The valuation techniques of the
investments at Master Fund level are as follows:
Equity
and debt securities
These pertain to equity and debt instruments
which are quoted for which there is a market price. As a result,
they are classified within level 1 of the hierarchy except for the
valuation of listed on the Zimbabwe Stock Exchange which have been
classified as level 2 given that their quoted share price has been
discounted as at 31 December 2023 as follows:
Valuation of
investments listed on the Zimbabwe Stock Exchange
The total carrying value of the investments
held by the Master Fund amounted to USD 8,727,712 as at 31 December
2023 (Note 6(b)), of which USD 2,895,212 represents investments
listed on the Zimbabwe Stock Exchange.

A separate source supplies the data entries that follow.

O 7.892 6.78 6.15
Si 9.61 0.079 6.231
Si 7.364 8.308 6.319
O 0.907 7.991 6.44
O 6.48 2.259 6.567
O 8.209 4.13 6.743
O 10.202 5.732 6.862
Si 5.309 1.259 7.008
Si 8.014 2.541 6.975
Si 8.597 5.654 7.094
O 3.987 2.076 7.377
O 2.145 10.183 7.359
Si 0.682 6.831 7.518
O 4.511 8.769 7.596
O 10.131 0.107 7.789
O 2.105 6.207 7.89
O 7.072 8.589 7.902
O 5.833 0.377 8.271
O 1.533 2.036 8.337
Si 1.116 0.447 8.352
O 8.243 2.182 8.547
Si 5.747 9.278 8.541
Si 3.064 2.583 8.575
O 3.358 4.165 8.643
O 8.265 6.064 8.644
O 0.012 7.313 8.923
Si 2.675 5.5 9.21
Si 9.171 6.93 9.739
O 1.455 10.293 9.741
O 3.522 1.855 9.944
O 3.823 6.375 9.966
O 5.307 8.71 10.008
Si 8.704 1.992 10.094
O 1.381 4.979 10.089
O 9.429 0.544 10.339
O 8.719 8.354 10.443
O 9.722 3.221 10.545
Si 4.22 7.738 10.767
O 7.295 1.804 10.912
O 9.521 5.854 10.889
Si 0.061 4.603 10.997
O 2.774 8.4 11.041
Si 1.808 9.676 11.159
Si 9.37 9.66 11.232
Si 3.312 1.696 11.528
O 0.372 9.242 11.744
O 2.641 0.294 11.968
O 2.332 2.873 12.04
O 4.798 1.825 12.117
Si 6.38 2.017 12.217
O 4.878 7.429 12.241
O 0.526 4.603 12.546
O 6.672 3.581 12.597
O 8.549 10.049 12.56
O 6.681 1.116 13.562
O 8.855 2.459 13.623
Te 1.48 3.303 13.716
Si 7.725 3.669 13.818
O 8.373 5.144 13.838
Te 4.129 7.322 14.033
Te 8.495 0.622 14.26
O 2.925 4.358 14.302
O 3.738 9.098 14.346
O 0.264 0.435 14.38
O 2.815 1.829 14.59
O 5.764 7.637 14.997
O 6.696 3.563 15.115
Te 9.177 6.139 15.293
Hf 4.194 2.968 15.374
O 10.397 4.904 15.717
Te 1.439 0.08 15.761
O 1.347 8.654 15.75
Te 5.548 9.457 15.855
O 8.6 1.712 16.059
O 4.927 5.003 16.086
Si 6.478 4.609 16.385
O 7.655 5.722 16.458
O 4.829 1.454 16.554
O 2.672 6.523 16.59
Si 1.589 7.611 17.009
O 7.05 9.056 16.998
O 10.49 0.141 17.145
O 3.313 3.411 17.165
O 4.366 8.906 17.186
Si 9.605 1.578 17.273
O 0.318 2.64 17.449
Al 3.51 5.204 17.43
O 0.043 7.292 17.469
O 6.533 3.676 17.691
Hf 4.15 1.925 18.373
O 1.99 8.386 18.448
O 8.668 1.803 18.644
O 2.912 0.324 18.727
O 4.721 5.516 18.665
O 1.98 5.155 18.75
Hf 7.185 9.063 18.979
O 9.037 9.901 19.035
Hf 0.779 3.558 19.124
Hf 10.432 8.479 19.121
O 9.228 4.391 19.164
Hf 3.97 9.041 19.224
O 5.609 10.492 19.177
Hf 7.425 3.344 19.386
O 8.558 7.465 19.455
O 5.771 7.883 19.633
O 2.557 2.6 19.681
O 5.454 2.419 19.824
O 0.241 1.995 20.411
Hf 5.257 6.077 20.392

Relaxed surfaces of MoAsGe (C2/m)

Miller indices refer to the conventional cell with roughly a = 9.2 Å, b = 3.3 Å, c = 7.7 Å, beta = 119.5°. A slab's termination, or an adsorbate's site, needn't be the most stable one. Unless it was free, the lattice is the bulk crystal's, which may come from another functional.

A (20-1) slab (4 As, 4 Ge and 4 Mo atoms), relaxed in r2SCAN:
12
Lattice="3.2758 0 0 1.6379 6.8566 0 0 0 21.7886" pbc="T T F"
As 3.276 1.207 7.27
Ge 1.638 4.192 7.694
Mo 3.276 6.172 8.158
Mo 1.638 1.989 9.179
Ge 3.276 3.974 9.724
As 3.276 0.056 9.982
As 1.638 1.899 11.807
Ge 3.276 4.836 12.065
Mo 1.638 6.822 12.61
Mo 3.276 2.639 13.631
Ge 1.638 4.619 14.095
As 1.638 0.747 14.518

A (20-1) slab with CO added as an adsorbate (8 As, 1 C, 8 Ge, 8 Mo and 1 O atoms), relaxed in r2SCAN with the first 12 atoms held:
26
Lattice="6.5515 0 0 1.6379 6.8566 0 0 0 21.7886" pbc="T T F"
As 3.276 1.207 6.02
As 6.552 1.207 6.02
Ge 1.638 4.192 6.444
Ge 4.914 4.192 6.444
Mo 3.276 6.172 6.908
Mo 6.552 6.172 6.908
Mo 1.638 1.989 7.929
Mo 4.914 1.989 7.929
Ge 3.276 3.974 8.474
Ge 6.552 3.974 8.474
As 3.276 0.056 8.732
As 6.552 0.056 8.732
As 1.624 1.858 10.568
As 4.932 1.859 10.565
Ge 3.281 4.841 10.849
Ge 6.549 4.85 10.753
Mo 1.635 6.79 11.36
Mo 4.918 6.851 11.381
Mo 6.55 2.629 12.356
Mo 3.283 2.704 12.521
Ge 1.526 4.635 12.82
Ge 5.021 4.647 12.799
As 1.608 0.741 13.304
As 4.945 0.728 13.304
C 3.299 3.068 14.498
O 3.307 3.214 15.637

A (20-1) slab (8 As, 8 Ge and 8 Mo atoms), relaxed in HSE06+D4 with the first 12 atoms held:
24
Lattice="6.5515 0 0 1.6379 6.8566 0 0 0 21.7886" pbc="T T F"
As 3.276 1.207 6.02
As 6.552 1.207 6.02
Ge 1.638 4.192 6.444
Ge 4.914 4.192 6.444
Mo 3.276 6.172 6.908
Mo 6.552 6.172 6.908
Mo 1.638 1.989 7.929
Mo 4.914 1.989 7.929
Ge 3.276 3.974 8.474
Ge 6.552 3.974 8.474
As 3.276 0.056 8.732
As 6.552 0.056 8.732
As 1.635 1.929 10.507
As 4.91 1.929 10.507
Ge 3.271 4.887 10.751
Ge 6.546 4.887 10.751
Mo 3.271 0.003 11.306
Mo 6.547 0.003 11.306
Mo 3.273 2.67 12.314
Mo 6.548 2.67 12.314
Ge 1.633 4.639 12.762
Ge 4.909 4.639 12.762
As 1.631 0.785 13.177
As 4.907 0.785 13.177

A (20-1) slab with CO added as an adsorbate (8 As, 1 C, 8 Ge, 8 Mo and 1 O atoms), relaxed in HSE06+D4 with the first 12 atoms held:
26
Lattice="6.5515 0 0 1.6379 6.8566 0 0 0 21.7886" pbc="T T F"
As 3.276 1.207 6.02
As 6.552 1.207 6.02
Ge 1.638 4.192 6.444
Ge 4.914 4.192 6.444
Mo 3.276 6.172 6.908
Mo 6.552 6.172 6.908
Mo 1.638 1.989 7.929
Mo 4.914 1.989 7.929
Ge 3.276 3.974 8.474
Ge 6.552 3.974 8.474
As 3.276 0.056 8.732
As 6.552 0.056 8.732
As 1.615 1.889 10.518
As 4.936 1.89 10.517
Ge 6.546 4.904 10.69
Ge 3.283 4.892 10.78
Mo 3.278 0.031 11.326
Mo 1.635 6.827 11.31
Mo 6.548 2.669 12.296
Mo 3.283 2.738 12.428
Ge 1.533 4.653 12.718
Ge 5.014 4.67 12.711
As 1.608 0.783 13.209
As 4.94 0.762 13.206
C 3.301 3.102 14.396
O 3.309 3.245 15.528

Based on quoted prices
on the Zimbabwe Stock Exchange, these investments would have been
valued at USD 6,568,413. However, owing to the ongoing market
instability, hyperinflationary economy and difficulty repatriation
ZIM currency to USD, a discount has been applied to the market
price to arrive at the fair value of USD 2,895,212.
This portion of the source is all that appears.